*Exercise goal:* Every record here needs to be written out again exactly.

*Recorded data:*

{"formula": "hexagonal NbPI", "sg": "P-6m2", "case": "+0.5% biaxial strain in the (0001) plane", "xc": "r2SCAN+rVV10", "DOS near EF (about ±0.2 eV) [states/eV per atom]": 0.910}
{"formula": "SrAg2Si2", "sg": "I4/mmm", "case": "+2% biaxial strain in the (001) plane", "xc": "PBE+D3", "DOS near EF (about ±0.2 eV) [states/eV per atom]": 0.306, "direction-averaged in-plane stress σip (positive for tension) [GPa]": 2.031}
{"formula": "tetragonal Sc2Ru3Cu3C2", "sg": "P-4m2", "xc": "revPBE", "DOS near EF (about ±0.2 eV) [states/eV per atom]": 0.337}
{"formula": "ZrSSe", "case": "two-dimensional crystal, on the lattice of TiSSe", "xc": "optB88-vdW", "DOS near EF (about ±0.2 eV) [states/eV per atom]": 0.269}
{"formula": "monoclinic CuSn3", "sg": "C2/m", "xc": "PBEsol", "DOS near EF (about ±0.2 eV) [states/eV per atom]": 0.449}
{"formula": "CdB4Ge", "sg": "Pmmm", "xc": "PBEsol", "DOS near EF (about ±0.2 eV) [states/eV per atom]": 0.223}
{"formula": "cubic Li3Ge", "sg": "Fm-3m", "xc": "PBE", "DOS near EF (about ±0.2 eV) [states/eV per atom]": 0.335, "avg. Fermi velocity vF [10⁵ m/s]": 7.492, "G_Hill [GPa]": 23.33, "Young's modulus (Voigt–Reuss–Hill average) [GPa]": 56.62, "elastic modulus C11 [GPa]": 45.05, "elastic modulus C12 [GPa]": 26.88}
{"formula": "orthorhombic CrMnBi2", "sg": "Pnnm", "xc": "PBEsol", "DOS near EF (about ±0.2 eV) [states/eV per atom]": 0.622, "spin polarisation of the electronic states near the Fermi level [%]": 21.52, "largest atomic spin magnetic moment [μ_B]": 3.327}
{"formula": "Zr2HfTaGe4", "sg": "Pmmm", "case": "+1% biaxial strain in the (010) plane, other dimensions held", "xc": "PBE", "DOS near EF (about ±0.2 eV) [states/eV per atom]": 0.472, "total energy per atom referenced to zero strain [meV atom⁻¹]": 3.872, "direction-averaged in-plane stress σip (positive for tension) [GPa]": 3.449}
{"formula": "PtNi", "sg": "R-3m", "xc": "PBEsol", "DOS near EF (about ±0.2 eV) [states/eV per atom]": 1.492, "avg. Fermi velocity vF [10⁵ m/s]": 3.310, "spin polarisation of the electronic states near the Fermi level [%]": -62.38, "largest atomic spin magnetic moment [μ_B]": 0.747, "free-carrier plasma energy averaged over all directions [eV]": 6.972, "ωp (basal plane) [eV]": 7.406, "observed": "Ni0.5Pt0.5 (alloy, Fm-3m): ordered moment = 0.28 μB (for Ni, magnetic diffuse neutron scattering)"}
{"formula": "La2NiS4", "sg": "I4/mmm", "case": "-2% uniaxial strain along [001]", "xc": "PBE", "DOS near EF (about ±0.2 eV) [states/eV per atom]": 0.703, "spin polarisation of the electronic states near the Fermi level [%]": -52.84, "largest atomic spin magnetic moment [μ_B]": 0.719, "total energy per atom referenced to zero strain [meV atom⁻¹]": 2.400, "axial stress under uniaxial loading (tensile positive) [GPa]": -1.760}
{"formula": "rhombohedral HgRuP2", "sg": "R3m", "xc": "rev-vdW-DF2", "DOS near EF (about ±0.2 eV) [states/eV per atom]": 0.787, "avg. Fermi velocity vF [10⁵ m/s]": 3.760}
{"formula": "trigonal ZnAl2CSi", "sg": "P3m1", "case": "at 3 GPa", "xc": "LDA", "DOS near EF (about ±0.2 eV) [states/eV per atom]": 0.253}
{"formula": "CoAl", "sg": "P-3m1", "xc": "PBE", "DOS near EF (about ±0.2 eV) [states/eV per atom]": 0.825, "spin polarisation of the electronic states near the Fermi level [%]": -47.92, "largest atomic spin magnetic moment [μ_B]": 1.839}
{"formula": "MnAu2", "sg": "I4/mmm", "xc": "r2SCAN", "DOS near EF (about ±0.2 eV) [states/eV per atom]": 0.323, "spin polarisation of the electronic states near the Fermi level [%]": -16.28, "largest atomic spin magnetic moment [μ_B]": 4.124, "observed": "ordered moment = 3.6 μB (powder, for Mn, 0 K, neutron diffraction)"}
{"formula": "monoclinic CoCuGeSi", "sg": "Pm", "xc": "r2SCAN", "DOS near EF (about ±0.2 eV) [states/eV per atom]": 0.323}
{"formula": "orthorhombic PbNi2O3", "sg": "Cmmm", "xc": "LDA", "DOS near EF (about ±0.2 eV) [states/eV per atom]": 0.654, "spin polarisation of the electronic states near the Fermi level [%]": -23.13, "largest atomic spin magnetic moment [μ_B]": 0.180}
{"formula": "cubic BiSn", "sg": "Fm-3m", "xc": "PBE", "remark": "doubtful", "DOS near EF (about ±0.2 eV) [states/eV per atom]": 0.615, "avg. Fermi velocity vF [10⁵ m/s]": 12.62}
{"formula": "MoVP2F2", "sg": "P-6m2", "xc": "LDA+U", "DOS near EF (about ±0.2 eV) [states/eV per atom]": 0.978, "spin polarisation of the electronic states near the Fermi level [%]": 5.16, "largest atomic spin magnetic moment [μ_B]": 0.107}
{"formula": "hexagonal CrTaSe4", "sg": "P-6m2", "xc": "rev-vdW-DF2", "remark": "doubtful: a missing or small moment may come from starting with too little spin, or none", "DOS near EF (about ±0.2 eV) [states/eV per atom]": 0.473}
{"formula": "monoclinic Ti2ZrMoC4", "sg": "C2/m", "case": "-1.5% biaxial strain in the (001) plane, other dimensions held", "xc": "PBE", "DOS near EF (about ±0.2 eV) [states/eV per atom]": 0.337, "total energy per atom referenced to zero strain [meV atom⁻¹]": 10.74, "direction-averaged in-plane stress σip (positive for tension) [GPa]": -10.56}
{"formula": "tetragonal TiNiCu", "sg": "I4mm", "case": "+1% uniaxial strain along [110]", "xc": "PBE", "DOS near EF (about ±0.2 eV) [states/eV per atom]": 0.459, "avg. Fermi velocity vF [10⁵ m/s]": 3.616}
{"formula": "TaCo", "sg": "P-6m2", "xc": "vdW-DF-C09", "DOS near EF (about ±0.2 eV) [states/eV per atom]": 1.439, "avg. Fermi velocity vF [10⁵ m/s]": 2.787, "spin polarisation of the electronic states near the Fermi level [%]": -16.29, "largest atomic spin magnetic moment [μ_B]": 0.640}
{"formula": "tetragonal LaCeNiO4", "sg": "I4mm", "case": "-1.5% biaxial strain in the (001) plane", "xc": "PBE", "remark": "doubtful", "DOS near EF (about ±0.2 eV) [states/eV per atom]": 0.883, "total energy per atom referenced to zero strain [meV atom⁻¹]": 4.463, "direction-averaged in-plane stress σip (positive for tension) [GPa]": -3.665}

*Answer to this exercise:*
{"formula": "hexagonal NbPI", "sg": "P-6m2", "case": "+0.5% biaxial strain in the (0001) plane", "xc": "r2SCAN+rVV10", "DOS near EF (about ±0.2 eV) [states/eV per atom]": 0.910}
{"formula": "SrAg2Si2", "sg": "I4/mmm", "case": "+2% biaxial strain in the (001) plane", "xc": "PBE+D3", "DOS near EF (about ±0.2 eV) [states/eV per atom]": 0.306, "direction-averaged in-plane stress σip (positive for tension) [GPa]": 2.031}
{"formula": "tetragonal Sc2Ru3Cu3C2", "sg": "P-4m2", "xc": "revPBE", "DOS near EF (about ±0.2 eV) [states/eV per atom]": 0.337}
{"formula": "ZrSSe", "case": "two-dimensional crystal, on the lattice of TiSSe", "xc": "optB88-vdW", "DOS near EF (about ±0.2 eV) [states/eV per atom]": 0.269}
{"formula": "monoclinic CuSn3", "sg": "C2/m", "xc": "PBEsol", "DOS near EF (about ±0.2 eV) [states/eV per atom]": 0.449}
{"formula": "CdB4Ge", "sg": "Pmmm", "xc": "PBEsol", "DOS near EF (about ±0.2 eV) [states/eV per atom]": 0.223}
{"formula": "cubic Li3Ge", "sg": "Fm-3m", "xc": "PBE", "DOS near EF (about ±0.2 eV) [states/eV per atom]": 0.335, "avg. Fermi velocity vF [10⁵ m/s]": 7.492, "G_Hill [GPa]": 23.33, "Young's modulus (Voigt–Reuss–Hill average) [GPa]": 56.62, "elastic modulus C11 [GPa]": 45.05, "elastic modulus C12 [GPa]": 26.88}
{"formula": "orthorhombic CrMnBi2", "sg": "Pnnm", "xc": "PBEsol", "DOS near EF (about ±0.2 eV) [states/eV per atom]": 0.622, "spin polarisation of the electronic states near the Fermi level [%]": 21.52, "largest atomic spin magnetic moment [μ_B]": 3.327}
{"formula": "Zr2HfTaGe4", "sg": "Pmmm", "case": "+1% biaxial strain in the (010) plane, other dimensions held", "xc": "PBE", "DOS near EF (about ±0.2 eV) [states/eV per atom]": 0.472, "total energy per atom referenced to zero strain [meV atom⁻¹]": 3.872, "direction-averaged in-plane stress σip (positive for tension) [GPa]": 3.449}
{"formula": "PtNi", "sg": "R-3m", "xc": "PBEsol", "DOS near EF (about ±0.2 eV) [states/eV per atom]": 1.492, "avg. Fermi velocity vF [10⁵ m/s]": 3.310, "spin polarisation of the electronic states near the Fermi level [%]": -62.38, "largest atomic spin magnetic moment [μ_B]": 0.747, "free-carrier plasma energy averaged over all directions [eV]": 6.972, "ωp (basal plane) [eV]": 7.406, "observed": "Ni0.5Pt0.5 (alloy, Fm-3m): ordered moment = 0.28 μB (for Ni, magnetic diffuse neutron scattering)"}
{"formula": "La2NiS4", "sg": "I4/mmm", "case": "-2% uniaxial strain along [001]", "xc": "PBE", "DOS near EF (about ±0.2 eV) [states/eV per atom]": 0.703, "spin polarisation of the electronic states near the Fermi level [%]": -52.84, "largest atomic spin magnetic moment [μ_B]": 0.719, "total energy per atom referenced to zero strain [meV atom⁻¹]": 2.400, "axial stress under uniaxial loading (tensile positive) [GPa]": -1.760}
{"formula": "rhombohedral HgRuP2", "sg": "R3m", "xc": "rev-vdW-DF2", "DOS near EF (about ±0.2 eV) [states/eV per atom]": 0.787, "avg. Fermi velocity vF [10⁵ m/s]": 3.760}
{"formula": "trigonal ZnAl2CSi", "sg": "P3m1", "case": "at 3 GPa", "xc": "LDA", "DOS near EF (about ±0.2 eV) [states/eV per atom]": 0.253}
{"formula": "CoAl", "sg": "P-3m1", "xc": "PBE", "DOS near EF (about ±0.2 eV) [states/eV per atom]": 0.825, "spin polarisation of the electronic states near the Fermi level [%]": -47.92, "largest atomic spin magnetic moment [μ_B]": 1.839}
{"formula": "MnAu2", "sg": "I4/mmm", "xc": "r2SCAN", "DOS near EF (about ±0.2 eV) [states/eV per atom]": 0.323, "spin polarisation of the electronic states near the Fermi level [%]": -16.28, "largest atomic spin magnetic moment [μ_B]": 4.124, "observed": "ordered moment = 3.6 μB (powder, for Mn, 0 K, neutron diffraction)"}
{"formula": "monoclinic CoCuGeSi", "sg": "Pm", "xc": "r2SCAN", "DOS near EF (about ±0.2 eV) [states/eV per atom]": 0.323}
{"formula": "orthorhombic PbNi2O3", "sg": "Cmmm", "xc": "LDA", "DOS near EF (about ±0.2 eV) [states/eV per atom]": 0.654, "spin polarisation of the electronic states near the Fermi level [%]": -23.13, "largest atomic spin magnetic moment [μ_B]": 0.180}
{"formula": "cubic BiSn", "sg": "Fm-3m", "xc": "PBE", "remark": "doubtful", "DOS near EF (about ±0.2 eV) [states/eV per atom]": 0.615, "avg. Fermi velocity vF [10⁵ m/s]": 12.62}
{"formula": "MoVP2F2", "sg": "P-6m2", "xc": "LDA+U", "DOS near EF (about ±0.2 eV) [states/eV per atom]": 0.978, "spin polarisation of the electronic states near the Fermi level [%]": 5.16, "largest atomic spin magnetic moment [μ_B]": 0.107}
{"formula": "hexagonal CrTaSe4", "sg": "P-6m2", "xc": "rev-vdW-DF2", "remark": "doubtful: a missing or small moment may come from starting with too little spin, or none", "DOS near EF (about ±0.2 eV) [states/eV per atom]": 0.473}
{"formula": "monoclinic Ti2ZrMoC4", "sg": "C2/m", "case": "-1.5% biaxial strain in the (001) plane, other dimensions held", "xc": "PBE", "DOS near EF (about ±0.2 eV) [states/eV per atom]": 0.337, "total energy per atom referenced to zero strain [meV atom⁻¹]": 10.74, "direction-averaged in-plane stress σip (positive for tension) [GPa]": -10.56}
{"formula": "tetragonal TiNiCu", "sg": "I4mm", "case": "+1% uniaxial strain along [110]", "xc": "PBE", "DOS near EF (about ±0.2 eV) [states/eV per atom]": 0.459, "avg. Fermi velocity vF [10⁵ m/s]": 3.616}
{"formula": "TaCo", "sg": "P-6m2", "xc": "vdW-DF-C09", "DOS near EF (about ±0.2 eV) [states/eV per atom]": 1.439, "avg. Fermi velocity vF [10⁵ m/s]": 2.787, "spin polarisation of the electronic states near the Fermi level [%]": -16.29, "largest atomic spin magnetic moment [μ_B]": 0.640}
{"formula": "tetragonal LaCeNiO4", "sg": "I4mm", "case": "-1.5% biaxial strain in the (001) plane", "xc": "PBE", "remark": "doubtful", "DOS near EF (about ±0.2 eV) [states/eV per atom]": 0.883, "total energy per atom referenced to zero strain [meV atom⁻¹]": 4.463, "direction-averaged in-plane stress σip (positive for tension) [GPa]": -3.665}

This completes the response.